Bias-Variance Tradeoff¶
Bias and Variance Formulae¶
- Consider $y(x) = f^*(x) + \epsilon$
- $f^*$ is the true model
- $\epsilon$ is some $0$-mean noise with variance $\sigma^2$
- A model receives one dataset $S$ and outputs $\hat f$ as prediction of $y$. The error is:
$$\mathbb{E}[(y - \hat{f})^2] = \underbrace{{\sigma^2}}_\text{irreducible error} + \underbrace{{\text{Var}[\hat{f}]}}_\text{Variance} + \underbrace{(f - \mathbb{E}[\hat{f}])^2}_{\text{Bias}^2}$$
where expectation is taken w.r.t. all possible datasets, $\mathbb{E}[f(S)]=\mathbb{E}_S[f(S)]=\int f(S)p(S)dS$.
- Break error into two terms relating to $\mathbb{E}[\hat f]$ the "average" estimate over random datasets $S$.
- Irreducible error: Minimum possible error - determined by measurement noise
- Bias: Fitting capability - "complexity" of model
- Variance: Generalization capability - Model sensitivity to changes in dataset, (overfitting)
An example to explain Bias/Variance and illustrate the tradeoff¶
- Consider estimating a sinusoidal function.
(Example that follows is inspired by Yaser Abu-Mostafa's CS 156 Lecture titled "Bias-Variance Tradeoff"
Let's return to fitting polynomials¶
- Here we generate some samples $x,y$, with $y = \sin(\pi x)$
- We then fit a degree-$0$ polynomial (i.e. a constant function) to the samples
# polyfit_sin() generates 5 samples of the form (x,y) where y=sin(pi*x)
# then it tries to fit a degree=0 polynomial (i.e. a constant func.) to the data
# Ignore return values for now, we will return to these later
_, _, _, _ = polyfit_sin(degree=0, iterations=1, num_points=5, show=True)
We can do this over many datasets¶
- Let's sample a number of datasets
- How does the fitted polynomial change for different datasets?
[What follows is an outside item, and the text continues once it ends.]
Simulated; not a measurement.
{"formula": "La2Co2Si", "space_group": "R-3m", "property": "magnetic moments under pressure", "method": {"name": "r²SCAN+rVV10, from cells of slightly less and more volume with the shape and atoms relaxed, at 0 K", "program": "dft", "known_error": "In our tests of r²SCAN on three strongly magnetic metals, the net moment's fall with pressure was within 12% of the measured one in two of them, but three times too small in YFe₂, and in 29 crystals whose d ln m/d ln V was 1 or more, another meta-GGA found no magnetic order in half, and typically differed by a factor of two in the rest."}, "notes": ["The remaining notes are on the crystal's structure and ground state.", "r²SCAN puts the magnetic metals Cr, Fe and Co too low in energy beside many of their compounds, so one that has been made can seem unstable, most of all where that element is among its competing phases."], "caution": "Some of these results are doubtful; see the notes after them.", "structure": {"cell": {"a": 3.934, "c": 25.15}, "sites": [["La", "6c", 0, 0, 0.4251], ["Co", "6c", 0, 0, 0.311], ["Si", "3a", 0, 0, 0]], "relaxed_in": "r²SCAN+rVV10", "starting_structure": "a calculated one from the Alexandria database"}, "values": {"log_moment_slope_with_log_volume": null, "hydrostatic_bulk_modulus_GPa": 38.4}, "ground_state": {"method": "r²SCAN+rVV10", "program": "dft", "energy_above_hull_meV_per_atom": 100, "magnetic_order": "antiferromagnetic", "kind_of_order_is_decided_in_this_method": false}, "notes_on_the_results": {"notes": ["With 2% less and more volume (steps of 0.02 in ln V), and the shape and atoms relaxed, in the same magnetic order, the pressure changes by +0.81 and −0.73 GPa, which is a bulk modulus of 38.4 GPa. Each 1% of volume changes a by 0.20% and c by 0.59%.", "The integral of the spin density's size, which is 0.23 μB per atom, changes by +0.48% when squeezed and by −1.59% when stretched. Those make no single slope, as where the spin state changes. The squeezed side alone gives a d ln m/d ln V of −0.24 and the stretched side −0.79, and neither counts as a result.", "In this method a strain lowers the structure's energy, so it is mechanically unstable, and these results are for it with its symmetry kept.", "The remaining notes are on the crystal's structure and ground state.", "The crystal's strongest bonds, judged by their lengths, formed layers before its relaxation, and now form a three-dimensional network.", "Learned potentials relaxed some other structures of this formula and put them higher, and DFT didn't calculate them, so one may still be lower.", "The magnetic order is undecided, since the lowest states are too close to rank with confidence. DFT often gives a metal weak moments that the real one lacks, so this one's may not be real."]}, "run_times": {"this_property": ["r²SCAN+rVV10 relaxation in a fixed cell, 5 runs (10 atoms, 400 k-points, spin-polarised): from 19 s (1 step) to 43 s (4 steps) on 16 vCPUs (AMD EPYC), summing to 2.4 min."]}}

# Estimate two points of sin(pi * x) with a constant 5 times
_, _, _, _ = polyfit_sin(degree=0, iterations=5)
What about over lots more datasets?¶
# Estimate two points of sin(pi * x) with a constant 100 times
_, _, _, _ = polyfit_sin(degree=0, iterations=100)
MSE, errs, mean_coeffs, coeffs_list = polyfit_sin(degree=0, iterations=100, num_points=3, show=False)
biases, variances = calculate_bias_variance(coeffs_list,RANGEXS,TRUEYS)
plot_bias_and_variance(biases,variances,RANGEXS,TRUEYS,np.polyval(np.poly1d(mean_coeffs), RANGEXS))
- Decomposition: $\mathbb{E}[(y - \hat{f})^2] = \underbrace{{\sigma^2}}_\text{irreducible error} + \underbrace{{\text{Var}[\hat{f}]}}_\text{Variance} + \underbrace{(f - \mathbb{E}[\hat{f}])^2}_{\text{Bias}^2}$
- Blue curve: true $f$
- Black curve: $\hat f$, average predicted values of $y$
- Yellow is error due to Bias, Red/Pink is error due to Variance
Bias vs. Variance¶
- We can calculate how much error we suffered due to bias and due to variance
poly_degree, results_list = 0, []
MSE, errs, mean_coeffs, coeffs_list = polyfit_sin(poly_degree, 500,num_points = 5,show=False)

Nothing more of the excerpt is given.